Page excerpt:
KhronosGroup / Vulkan-Ecosystem

Public repository for Vulkan Ecosystem issues
Apache License 2.0
133 stars 15 forks source link

Plans for providing raster order views (aka ROV)-like functionality in Vulkan? #27

Closed oscarbg closed 5 years ago

oscarbg commented 6 years ago

Just seeing stream output request thread I feel motivated to open this request: Just asking as this is supported everywhere (by every vendor) on desktop now (in fact by Nvidia and Intel iGPUs for almost three years).. now that AMD Vega supports it joins Nvidia Maxwell and newer and Skylake GPUs and newer.. this was added in D3D12 and even D3D11 (in v11.3) at same time as other features like conservative rasterization that are supported now in Vulkan since early this year.. should be useful for projects like VKD3D and DXVK (as possibly some D3D12 games already using it oportunistically?) EDIT: forgot to say that Metal2 supports it as optinally cap. (they call it RasterOrderGroupsSupported) (checked it & it's exposed on Intel Skylake and AMD Vega Metal drivers..) so as a plus could be supported by Vulkan on Macos (aka MoltenVK) with no much work also as soon as SPIRV-Cross Metal output supported it..

What you are asked to do:
List the three GPU vendors named in oscarbg's comment in the thread on raster order views in Vulkan, in order of first mention.

Given records:
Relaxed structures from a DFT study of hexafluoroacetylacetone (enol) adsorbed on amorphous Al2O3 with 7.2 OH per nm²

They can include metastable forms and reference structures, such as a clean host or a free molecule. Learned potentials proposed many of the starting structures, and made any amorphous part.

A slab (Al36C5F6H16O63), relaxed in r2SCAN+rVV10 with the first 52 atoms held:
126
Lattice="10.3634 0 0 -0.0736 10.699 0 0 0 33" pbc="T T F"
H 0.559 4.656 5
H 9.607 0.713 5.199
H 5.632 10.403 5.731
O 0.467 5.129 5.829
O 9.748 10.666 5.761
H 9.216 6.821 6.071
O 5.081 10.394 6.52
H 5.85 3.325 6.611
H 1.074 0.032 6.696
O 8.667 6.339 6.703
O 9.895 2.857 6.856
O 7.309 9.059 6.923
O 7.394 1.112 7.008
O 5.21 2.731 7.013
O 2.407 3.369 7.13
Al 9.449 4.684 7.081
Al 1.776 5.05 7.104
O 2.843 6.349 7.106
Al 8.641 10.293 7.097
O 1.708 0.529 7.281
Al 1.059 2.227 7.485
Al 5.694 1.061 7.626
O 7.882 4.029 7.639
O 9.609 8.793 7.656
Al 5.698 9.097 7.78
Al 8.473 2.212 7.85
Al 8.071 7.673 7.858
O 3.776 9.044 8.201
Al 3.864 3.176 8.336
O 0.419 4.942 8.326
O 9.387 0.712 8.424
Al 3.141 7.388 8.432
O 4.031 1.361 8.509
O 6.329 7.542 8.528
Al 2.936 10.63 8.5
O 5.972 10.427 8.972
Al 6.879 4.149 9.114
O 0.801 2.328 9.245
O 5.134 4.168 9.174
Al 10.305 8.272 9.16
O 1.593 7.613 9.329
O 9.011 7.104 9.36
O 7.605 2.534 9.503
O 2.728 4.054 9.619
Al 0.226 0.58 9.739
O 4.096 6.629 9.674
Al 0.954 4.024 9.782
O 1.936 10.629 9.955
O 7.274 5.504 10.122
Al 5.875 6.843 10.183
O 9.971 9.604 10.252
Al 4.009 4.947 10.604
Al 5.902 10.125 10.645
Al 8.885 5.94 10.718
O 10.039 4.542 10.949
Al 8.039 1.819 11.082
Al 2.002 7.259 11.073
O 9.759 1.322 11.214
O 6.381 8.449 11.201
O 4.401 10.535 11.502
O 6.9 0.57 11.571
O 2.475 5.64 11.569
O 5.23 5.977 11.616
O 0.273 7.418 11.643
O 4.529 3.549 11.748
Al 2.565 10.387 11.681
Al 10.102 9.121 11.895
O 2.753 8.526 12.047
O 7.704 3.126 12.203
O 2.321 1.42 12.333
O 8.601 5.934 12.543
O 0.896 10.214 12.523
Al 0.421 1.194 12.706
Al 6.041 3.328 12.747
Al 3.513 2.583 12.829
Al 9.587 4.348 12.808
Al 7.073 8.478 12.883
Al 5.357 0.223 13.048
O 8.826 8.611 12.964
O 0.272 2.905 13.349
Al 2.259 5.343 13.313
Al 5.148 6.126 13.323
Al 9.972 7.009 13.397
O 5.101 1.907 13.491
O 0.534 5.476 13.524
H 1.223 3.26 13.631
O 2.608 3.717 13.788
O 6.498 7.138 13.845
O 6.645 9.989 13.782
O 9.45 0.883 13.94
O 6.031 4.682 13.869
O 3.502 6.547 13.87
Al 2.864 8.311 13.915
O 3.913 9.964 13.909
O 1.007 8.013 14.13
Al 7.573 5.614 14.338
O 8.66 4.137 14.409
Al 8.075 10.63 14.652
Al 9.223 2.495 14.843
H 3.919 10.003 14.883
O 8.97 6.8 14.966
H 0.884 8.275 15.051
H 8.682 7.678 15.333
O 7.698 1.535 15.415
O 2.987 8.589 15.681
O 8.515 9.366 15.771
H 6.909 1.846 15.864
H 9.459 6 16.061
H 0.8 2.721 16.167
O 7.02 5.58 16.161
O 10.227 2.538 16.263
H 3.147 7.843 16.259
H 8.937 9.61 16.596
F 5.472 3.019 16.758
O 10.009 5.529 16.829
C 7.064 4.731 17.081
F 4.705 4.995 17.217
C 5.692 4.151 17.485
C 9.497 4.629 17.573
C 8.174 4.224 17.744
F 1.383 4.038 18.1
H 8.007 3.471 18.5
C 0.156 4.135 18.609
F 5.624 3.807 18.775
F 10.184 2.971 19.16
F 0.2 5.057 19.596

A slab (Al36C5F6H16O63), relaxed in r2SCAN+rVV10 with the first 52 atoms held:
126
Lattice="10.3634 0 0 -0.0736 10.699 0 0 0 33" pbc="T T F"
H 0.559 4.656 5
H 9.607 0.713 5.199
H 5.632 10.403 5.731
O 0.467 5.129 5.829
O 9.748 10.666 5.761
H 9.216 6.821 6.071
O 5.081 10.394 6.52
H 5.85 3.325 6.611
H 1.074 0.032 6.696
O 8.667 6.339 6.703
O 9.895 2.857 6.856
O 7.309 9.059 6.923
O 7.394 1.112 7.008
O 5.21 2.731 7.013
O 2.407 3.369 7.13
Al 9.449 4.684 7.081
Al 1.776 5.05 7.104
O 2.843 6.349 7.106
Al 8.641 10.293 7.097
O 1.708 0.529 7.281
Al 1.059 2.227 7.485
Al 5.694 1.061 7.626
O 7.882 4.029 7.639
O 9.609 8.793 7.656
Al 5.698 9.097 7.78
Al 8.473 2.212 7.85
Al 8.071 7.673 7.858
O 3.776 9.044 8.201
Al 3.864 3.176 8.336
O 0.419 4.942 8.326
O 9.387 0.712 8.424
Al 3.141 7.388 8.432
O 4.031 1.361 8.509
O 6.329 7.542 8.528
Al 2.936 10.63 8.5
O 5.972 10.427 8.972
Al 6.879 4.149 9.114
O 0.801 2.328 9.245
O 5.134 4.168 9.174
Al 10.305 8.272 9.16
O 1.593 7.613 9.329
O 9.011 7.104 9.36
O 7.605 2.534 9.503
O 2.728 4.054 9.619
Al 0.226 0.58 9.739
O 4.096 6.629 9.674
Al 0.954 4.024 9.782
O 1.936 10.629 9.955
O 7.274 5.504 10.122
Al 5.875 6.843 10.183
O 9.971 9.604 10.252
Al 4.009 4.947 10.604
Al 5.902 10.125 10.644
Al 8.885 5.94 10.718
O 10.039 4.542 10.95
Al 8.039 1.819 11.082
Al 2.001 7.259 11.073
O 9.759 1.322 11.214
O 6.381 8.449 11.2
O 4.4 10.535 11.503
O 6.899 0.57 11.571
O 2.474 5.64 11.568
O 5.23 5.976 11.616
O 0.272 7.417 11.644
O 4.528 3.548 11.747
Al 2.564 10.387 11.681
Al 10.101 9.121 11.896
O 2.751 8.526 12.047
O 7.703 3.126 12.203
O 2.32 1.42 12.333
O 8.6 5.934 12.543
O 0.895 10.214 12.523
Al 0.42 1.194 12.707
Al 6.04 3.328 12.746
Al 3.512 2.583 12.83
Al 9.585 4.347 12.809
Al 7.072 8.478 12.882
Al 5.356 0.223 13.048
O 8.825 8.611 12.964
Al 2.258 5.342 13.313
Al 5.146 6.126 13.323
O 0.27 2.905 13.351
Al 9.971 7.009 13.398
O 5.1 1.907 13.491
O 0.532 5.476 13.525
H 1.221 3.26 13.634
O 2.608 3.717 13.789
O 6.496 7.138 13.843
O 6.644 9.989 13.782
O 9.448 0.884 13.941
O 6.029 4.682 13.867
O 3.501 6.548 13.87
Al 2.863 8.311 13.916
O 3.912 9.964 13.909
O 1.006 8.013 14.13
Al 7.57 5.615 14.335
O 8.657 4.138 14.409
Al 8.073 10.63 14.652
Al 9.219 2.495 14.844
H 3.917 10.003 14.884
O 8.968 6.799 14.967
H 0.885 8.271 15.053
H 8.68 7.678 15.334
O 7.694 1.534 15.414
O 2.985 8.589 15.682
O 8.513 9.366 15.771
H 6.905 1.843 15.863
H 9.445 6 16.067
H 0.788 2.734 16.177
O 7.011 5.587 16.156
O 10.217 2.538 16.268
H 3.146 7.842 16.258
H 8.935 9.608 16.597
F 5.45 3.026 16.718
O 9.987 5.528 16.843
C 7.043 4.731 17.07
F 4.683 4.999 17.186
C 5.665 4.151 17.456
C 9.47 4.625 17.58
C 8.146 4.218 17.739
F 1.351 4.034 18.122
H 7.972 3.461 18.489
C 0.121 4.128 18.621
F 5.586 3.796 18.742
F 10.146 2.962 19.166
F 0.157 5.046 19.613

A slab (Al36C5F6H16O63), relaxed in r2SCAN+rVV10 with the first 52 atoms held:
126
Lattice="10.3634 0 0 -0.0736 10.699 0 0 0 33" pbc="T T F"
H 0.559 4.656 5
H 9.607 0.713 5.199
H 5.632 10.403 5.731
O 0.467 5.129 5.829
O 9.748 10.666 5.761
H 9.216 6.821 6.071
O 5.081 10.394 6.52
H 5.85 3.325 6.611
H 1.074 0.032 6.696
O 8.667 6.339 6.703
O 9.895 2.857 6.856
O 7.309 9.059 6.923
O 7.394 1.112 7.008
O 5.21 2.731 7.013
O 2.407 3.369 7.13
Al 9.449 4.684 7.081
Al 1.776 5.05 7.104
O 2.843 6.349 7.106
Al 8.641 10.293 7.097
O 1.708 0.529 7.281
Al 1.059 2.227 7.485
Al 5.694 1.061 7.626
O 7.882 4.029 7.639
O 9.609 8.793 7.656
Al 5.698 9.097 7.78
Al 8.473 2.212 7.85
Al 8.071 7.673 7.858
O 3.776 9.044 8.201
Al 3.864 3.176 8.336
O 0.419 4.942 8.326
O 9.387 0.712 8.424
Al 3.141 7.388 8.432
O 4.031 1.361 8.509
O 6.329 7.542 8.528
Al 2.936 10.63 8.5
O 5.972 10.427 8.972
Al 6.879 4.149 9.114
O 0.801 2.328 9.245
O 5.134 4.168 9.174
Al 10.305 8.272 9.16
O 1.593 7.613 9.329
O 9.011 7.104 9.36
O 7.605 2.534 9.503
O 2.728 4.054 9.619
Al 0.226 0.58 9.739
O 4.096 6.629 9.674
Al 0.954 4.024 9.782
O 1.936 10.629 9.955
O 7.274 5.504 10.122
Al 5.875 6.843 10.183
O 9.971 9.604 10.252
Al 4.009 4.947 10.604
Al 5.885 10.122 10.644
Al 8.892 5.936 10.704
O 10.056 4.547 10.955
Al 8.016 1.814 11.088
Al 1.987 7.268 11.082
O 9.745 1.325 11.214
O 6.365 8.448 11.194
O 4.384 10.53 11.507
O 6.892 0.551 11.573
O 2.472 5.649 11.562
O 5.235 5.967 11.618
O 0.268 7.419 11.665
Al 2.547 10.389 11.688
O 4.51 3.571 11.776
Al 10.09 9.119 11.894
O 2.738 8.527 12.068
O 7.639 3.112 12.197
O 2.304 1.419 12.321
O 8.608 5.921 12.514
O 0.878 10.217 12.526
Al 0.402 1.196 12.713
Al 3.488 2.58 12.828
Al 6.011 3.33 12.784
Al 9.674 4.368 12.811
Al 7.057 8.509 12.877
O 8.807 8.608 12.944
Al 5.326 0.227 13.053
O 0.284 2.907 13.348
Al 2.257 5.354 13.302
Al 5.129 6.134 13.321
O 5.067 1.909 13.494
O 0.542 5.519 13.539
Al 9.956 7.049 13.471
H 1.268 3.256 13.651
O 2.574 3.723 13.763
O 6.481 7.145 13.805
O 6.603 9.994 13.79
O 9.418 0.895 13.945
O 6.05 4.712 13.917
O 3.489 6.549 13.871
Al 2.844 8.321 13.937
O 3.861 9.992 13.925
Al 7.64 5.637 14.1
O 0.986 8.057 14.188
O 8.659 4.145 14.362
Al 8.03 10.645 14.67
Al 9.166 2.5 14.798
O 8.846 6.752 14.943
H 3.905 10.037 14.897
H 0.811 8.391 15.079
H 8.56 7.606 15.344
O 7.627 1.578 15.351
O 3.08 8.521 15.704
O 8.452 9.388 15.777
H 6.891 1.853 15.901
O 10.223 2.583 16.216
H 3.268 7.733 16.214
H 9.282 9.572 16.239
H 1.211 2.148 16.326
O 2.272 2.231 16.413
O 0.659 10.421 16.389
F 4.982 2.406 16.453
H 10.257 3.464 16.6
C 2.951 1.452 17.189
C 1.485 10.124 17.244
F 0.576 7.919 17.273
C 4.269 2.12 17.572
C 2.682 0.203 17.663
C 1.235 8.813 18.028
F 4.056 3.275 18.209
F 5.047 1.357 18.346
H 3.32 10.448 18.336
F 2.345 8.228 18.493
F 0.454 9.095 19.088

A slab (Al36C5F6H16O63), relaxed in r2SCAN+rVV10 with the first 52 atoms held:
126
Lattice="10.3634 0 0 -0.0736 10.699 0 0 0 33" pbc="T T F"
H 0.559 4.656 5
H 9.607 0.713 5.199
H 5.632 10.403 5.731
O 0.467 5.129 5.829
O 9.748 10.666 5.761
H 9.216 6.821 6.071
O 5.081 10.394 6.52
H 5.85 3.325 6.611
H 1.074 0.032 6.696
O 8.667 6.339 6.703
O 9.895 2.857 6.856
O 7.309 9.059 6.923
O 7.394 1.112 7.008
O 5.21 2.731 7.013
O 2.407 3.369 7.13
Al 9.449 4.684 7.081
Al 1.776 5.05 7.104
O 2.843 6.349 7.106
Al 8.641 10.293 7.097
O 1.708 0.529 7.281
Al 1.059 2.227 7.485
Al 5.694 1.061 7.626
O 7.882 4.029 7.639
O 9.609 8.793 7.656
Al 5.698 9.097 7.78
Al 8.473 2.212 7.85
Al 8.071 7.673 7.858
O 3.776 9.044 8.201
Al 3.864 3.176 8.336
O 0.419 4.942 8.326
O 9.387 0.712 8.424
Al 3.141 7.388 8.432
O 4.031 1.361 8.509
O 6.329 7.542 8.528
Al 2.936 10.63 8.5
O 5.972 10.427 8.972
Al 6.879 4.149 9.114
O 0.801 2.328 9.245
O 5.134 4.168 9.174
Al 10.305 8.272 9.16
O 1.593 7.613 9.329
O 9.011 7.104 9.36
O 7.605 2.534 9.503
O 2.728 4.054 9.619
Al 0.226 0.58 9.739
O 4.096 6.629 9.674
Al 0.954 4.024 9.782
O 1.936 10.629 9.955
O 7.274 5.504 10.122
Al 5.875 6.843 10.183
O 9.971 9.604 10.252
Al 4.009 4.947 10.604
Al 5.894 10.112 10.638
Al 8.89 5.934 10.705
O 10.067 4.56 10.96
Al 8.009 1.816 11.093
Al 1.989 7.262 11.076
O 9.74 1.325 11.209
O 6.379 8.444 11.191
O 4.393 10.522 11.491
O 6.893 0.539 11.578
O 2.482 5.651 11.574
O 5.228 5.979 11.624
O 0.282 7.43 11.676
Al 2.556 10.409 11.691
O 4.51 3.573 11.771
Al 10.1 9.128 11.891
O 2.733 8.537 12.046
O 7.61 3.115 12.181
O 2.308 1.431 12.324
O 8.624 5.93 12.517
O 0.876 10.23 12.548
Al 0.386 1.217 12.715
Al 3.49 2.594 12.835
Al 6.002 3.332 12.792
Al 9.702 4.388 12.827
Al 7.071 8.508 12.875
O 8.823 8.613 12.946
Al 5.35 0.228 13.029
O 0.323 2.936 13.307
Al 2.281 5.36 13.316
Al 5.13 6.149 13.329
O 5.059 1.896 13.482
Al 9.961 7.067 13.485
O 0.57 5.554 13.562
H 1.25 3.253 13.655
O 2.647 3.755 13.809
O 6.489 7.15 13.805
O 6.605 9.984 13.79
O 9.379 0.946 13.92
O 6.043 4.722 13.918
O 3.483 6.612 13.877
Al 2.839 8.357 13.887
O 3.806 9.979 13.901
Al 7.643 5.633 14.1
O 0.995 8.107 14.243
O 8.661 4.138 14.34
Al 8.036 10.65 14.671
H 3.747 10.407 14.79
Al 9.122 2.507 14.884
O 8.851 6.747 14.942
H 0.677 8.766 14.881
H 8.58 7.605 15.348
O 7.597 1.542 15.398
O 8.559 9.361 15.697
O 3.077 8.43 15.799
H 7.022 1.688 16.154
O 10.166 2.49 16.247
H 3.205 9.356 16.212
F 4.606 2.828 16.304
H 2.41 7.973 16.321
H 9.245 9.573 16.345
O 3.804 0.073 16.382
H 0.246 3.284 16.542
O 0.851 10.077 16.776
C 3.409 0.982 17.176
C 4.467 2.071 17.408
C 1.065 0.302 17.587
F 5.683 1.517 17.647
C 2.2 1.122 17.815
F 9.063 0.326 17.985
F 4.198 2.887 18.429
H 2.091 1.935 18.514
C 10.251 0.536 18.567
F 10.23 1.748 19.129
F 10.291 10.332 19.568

Answer for this exercise:
Nvidia, Intel, AMD